Monday, September 14, 2009

NASA gives $1 million in grant money to the state

Monday, September 14, 2009
NASA funds astronomy research in New Mexico

The New Mexico NASA Experimental Program to Stimulate Competitive Research recently received two grants from NASA totaling more than $1 million for astronomy-related research.

Patricia Hynes, the director of the New Mexico Space Grant Consortium and NASA Experimental Program to Stimulate Competitive Research chair, said the relationship between NMSU and NASA is based on grant performance.

“We are rated in the top tier of the 52 space grant programs.,” Hynes said. “This rating has enabled us to receive $4 million over the next five years for space grant. This ranking is one reason for an excellent relationship with NASA.”

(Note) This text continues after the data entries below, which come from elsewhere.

DFT results

As measured, unstrained Mn2Sb (C38 type, P4/nmm) has a = 4.09, c = 6.57 Å. As measured, unstrained Mn2Sb (P4/nmm) has a density of 7 g/cm³. DFT-PBE gives tetragonal Mn2Sb (P4/nmm) (-1.5% uniaxial strain along [001]) a unit cell dimension a of 3.922 Å, a c-axis length of 6.366 Å, a crystal density of 7.855 g cm⁻³, an average nearest-neighbor distance ⟨dNN⟩ of 2.648 Å, a minimum first-shell coordination distance d_min of Sb of 2.726 Å and a longest Sb–neighbour distance in the first coordination sphere of 2.779 Å. DFT-PBE predicts that hexagonal SnGe (P6₃/mmc) has a bulk modulus B0 of 47 GPa. DFT-PBE gives rhombohedral Pb₄Ge₃Sn (R3m) a DOS near EF (about ±0.2 eV) of 0.202 states/eV per atom. PBE0@PBE predicts that Y4AsO4Cl (P2/m) (+0.5% uniaxial strain along [010]) has a computed min. direct gap of 2.738 eV. DFT-PBEsol gives cubic TaBiBa₂O₆ (Fm3̄m) an isotropic shear modulus μ (Hill approximation) of 59.23 GPa, a Young's modulus (Voigt–Reuss–Hill average) of 155.6 GPa, a single-crystal elastic constant C11 of 277.5 GPa, a single-crystal elastic constant C12 of 69.75 GPa and a single-crystal elastic constant C44 of 39.92 GPa. DFT (LDA) predicts that monoclinic Pd₂CoRuSi₈ (P2/m) has an enthalpy of formation of -0.42 eV atom⁻¹. DFT-PBEsol gives orthorhombic NiCo₃Si₈ (Cmmm) a volume of 12.6 Å3/atom. MACE-MPA-0 (machine-learned potential) predicts that Ti3Ta2Ru4Cu (P4mm) (+0.8% biaxial strain in the (001) plane) has an E_strain of 1.480 meV atom⁻¹ and a mean in-plane normal stress in the tension-positive convention of 1.939 GPa.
Computed values

HSE06 gives BaMg₂S₃ (barium magnesium sulfide) [No. 71] a calculated bandgap of 2.94 eV.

Compound, Symmetry, Theory, Remark, Highest-frequency Γ mode without LO–TO splitting [cm^-1]
tetragonal As3In4P, I-42m, r2SCAN, without LO-TO splitting, 304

DFT results

compound	symmetry	case	theory	remark	isotropic hyperfine coupling constant of ¹⁷⁷Hf [MHz]	b(¹⁷⁷Hf) in A∥ = a + 2b [MHz]
monoclinic HfO2	P21/c	interstitial Co, charge +1, spin 1, about Ci symmetry, nucleus: Hf with 7 O at 2.08 to 2.26 Å and 1 Co at 2.48 Å, 2.48 Å from the atom with the most spin, mean of 2 alike	DD-PBE0 on HSE06 geometries	hardly checked against measurements for such a metal; the isotropic part lacks core polarization	-6.10	-0.48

According to r²SCANh, tetragonal ordered In0.2Al0.8P (space group I-4, no. 82) has a calculated Eg of 2.5 eV.

At the DFT-r2SCAN level, MgZrCu2 (space group P4/mmm) (no spin) shows a calculated Eg of 0.0 eV.

At the DFT-r2SCAN level, monoclinic B1 Ca3 N4 Sc1 (space group C2/m, no. 12) shows a calculated Eg of 1.5 eV.

At the DFT-PBE level, SrSi(BO3)2 (space group R-3) shows a calculated Eg of 5.5 eV.

At the DFT-HSE06 level, Pd3SeS5 (space group P21) shows a calculated Eg of 1.4 eV.

At the r²SCAN0 level, tetragonal Be1 F3 Li1 (space group I4_1/a, no. 88) shows a calculated Eg of 12.3 eV.

According to DFT-HSE06, orthorhombic Be1 Li4 N2 (space group Immm, no. 71) has a calculated Eg of 1.8 eV.

At the PBE+U level, monoclinic Ba2 Co1 O6 Sb1 (space group C2/c, no. 15) shows a calculated Eg of 1.0 eV.

According to r²SCAN+rVV10, trigonal Ba2 Rh1 Se6 Ta1 (space group P-3m1, no. 164) has a calculated Eg of 0.5 eV.

According to rev-vdW-DF2, monoclinic Br1 Cl3 O1 (space group P2_1/m, no. 11) has a calculated Eg of 1.0 eV.

At the DFT-r2SCAN level, hexagonal O3 Rb1 Ru1 (space group P6_3/mmc, no. 194) shows a calculated Eg of 1.2 eV.

At the an optimally tuned hybrid with spin-orbit coupling level, tetragonal In1 O6 Sr2 Ta1 (space group I4/m, no. 87) shows a calculated Eg of 6.6 eV. Measurements on In1 O6 Sr2 Ta1 (P21/c) find a band gap of 3.84 eV (powder, diffuse reflectance).

According to DFT-HSE06, BaCdO2 (space group P4/mmm) has a calculated Eg of 0.0 eV.

According to DFT-r2SCAN, monoclinic B2 Cd1 O4 (space group C2, no. 5) has a calculated Eg of 4.1 eV.

At the r²SCANh level, AgBS2 (space group I-42d) shows a calculated Eg of 3.0 eV.

According to DFT-PBE, ZnP2O6 (space group I4122) has a calculated Eg of 4.8 eV.

At the DFT-r2SCAN level, hexagonal F2 Hg1 (space group P-6m2, no. 187) shows a calculated Eg of 0.7 eV.

At the r²SCAN+D3 level, monoclinic MgBr2·9H2O (space group C2/c, no. 15) shows a calculated Eg of 5.1 eV.

At the DFT-r2SCAN level, K3NbO4 (space group I-42m) shows a calculated Eg of 4.4 eV.

According to DFT-HSE06, monoclinic Bi1 I1 O4 (space group C2/m, no. 12) has a calculated Eg of 3.6 eV. In the lab, Bi1 I1 O4 (Pca21) shows an optical gap of 3.27 eV (indirect, hydrothermal photocatalyst powder, UV-vis diffuse reflectance Tauc).

At the DFT-HSE06 level, orthorhombic Ca2 Mg1 P2 (space group Ibam, no. 72) shows a calculated Eg of 2.1 eV.

According to DFT-PBE, tetragonal Fe1 Te2 Ti5 (space group I4/mcm, no. 140) has a calculated Eg of 0.0 eV.

At the DFT-r2SCAN level, HgVO3 (space group C2/m) shows a calculated Eg of 2.3 eV.

According to DFT-r2SCAN, orthorhombic Cs1 Ni1 Sc1 Te3 (space group Cmcm, no. 63) has a calculated Eg of 0.0 eV.

According to DFT-PBE, monoclinic Fe(SO4)(OH) has a calculated Eg of 0.8 eV.

According to r²SCAN+U, NiCoGeO4 (space group Imma) has a calculated Eg of 1.9 eV.

At the DFT-PBE level, orthorhombic Ba1 Cs4 Eu1 Te4 (space group I222, no. 23) shows a calculated Eg of 0.3 eV.

According to DFT-HSE06, monoclinic Ba1 Cl1 N3 (space group P2_1/m, no. 11) has a calculated Eg of 5.4 eV.

At the DFT-HSE06 level, BaPdC2 (space group P4/nmm) shows a calculated Eg of 1.5 eV.

At the DFT-r2SCAN level, hexagonal Au2 Bi2 U1 (space group P6_3/mmc, no. 194) shows a calculated Eg of 0.0 eV.

According to DFT-HSE06, LiThON (space group R-3m) has a calculated Eg of 4.4 eV.

According to r²SCAN+rVV10, tetragonal Ac1 Bi2 Cl1 O4 (space group P4/mmm, no. 123) has a calculated Eg of 1.5 eV.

{"compound": "NbLiN2", "space_group": "Pnma", "method": "DFT (r2SCAN)", "E_f [eV/atom]": -1.15}
{"compound": "V2NbO6", "space_group": "P42/mnm", "method": "DFT (r2SCAN)", "E_f [eV/atom]": -2.75}
{"compound": "Ta2La2CaLi2SiO12", "space_group": "I41/acd", "method": "DFT (r2SCAN)", "E_f [eV/atom]": -3.24}
{"compound": "Nb2NiBa3O9", "space_group": "P63/mmc", "method": "DFT (PBEsol)", "E_f [eV/atom]": -2.70}
{"compound": "VCu2CsSe4", "space_group": "Ama2", "method": "DFT (r2SCAN)", "E_f [eV/atom]": -0.86}
{"compound": "Cs6K6Ge8Ta6Si4O45", "space_group": "P1", "method": "DFT (r2SCAN)", "E_f [eV/atom]": -2.46}
{"compound": "TcCuO4", "space_group": "Pna21", "method": "r2SCAN+U+rVV10", "E_f [eV/atom]": -1.27}
{"compound": "SnCd2GeP4", "space_group": "I-4", "method": "DFT (r2SCAN)", "E_f [eV/atom]": -0.17}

EPSCoR contributes to the overall research infrastructure, science and technology capabilities, higher education and economic development of New Mexico.

“Through this grant, we are able to hire more faculty to do research on the effects of the sun activities on our planet, and on space based assets,” Hynes said.

The research program, New Mexico Solar and Stellar Seismology, received $750,000. New Mexico State University astronomy professor Bernie McNamara is the lead scientist for this program.

The research program New Mexico Exoplanet Spectroscopic Survey Instrument received more than $730,000. Michelle Creech-Eakman, associate professor of physics at the New Mexico Institute of Mining and Technology is lead scientist for this program.

“The project is meant to help both of the research programs grow [and] increase their collaborations with NASA and other universities,” Hynes said.

The goal of NASA EPSCoR is to provide seed funding to enable New Mexico to develop academic research directed toward long-term, self-sustaining, nationally competitive capabilities in aerospace and aerospace-related research.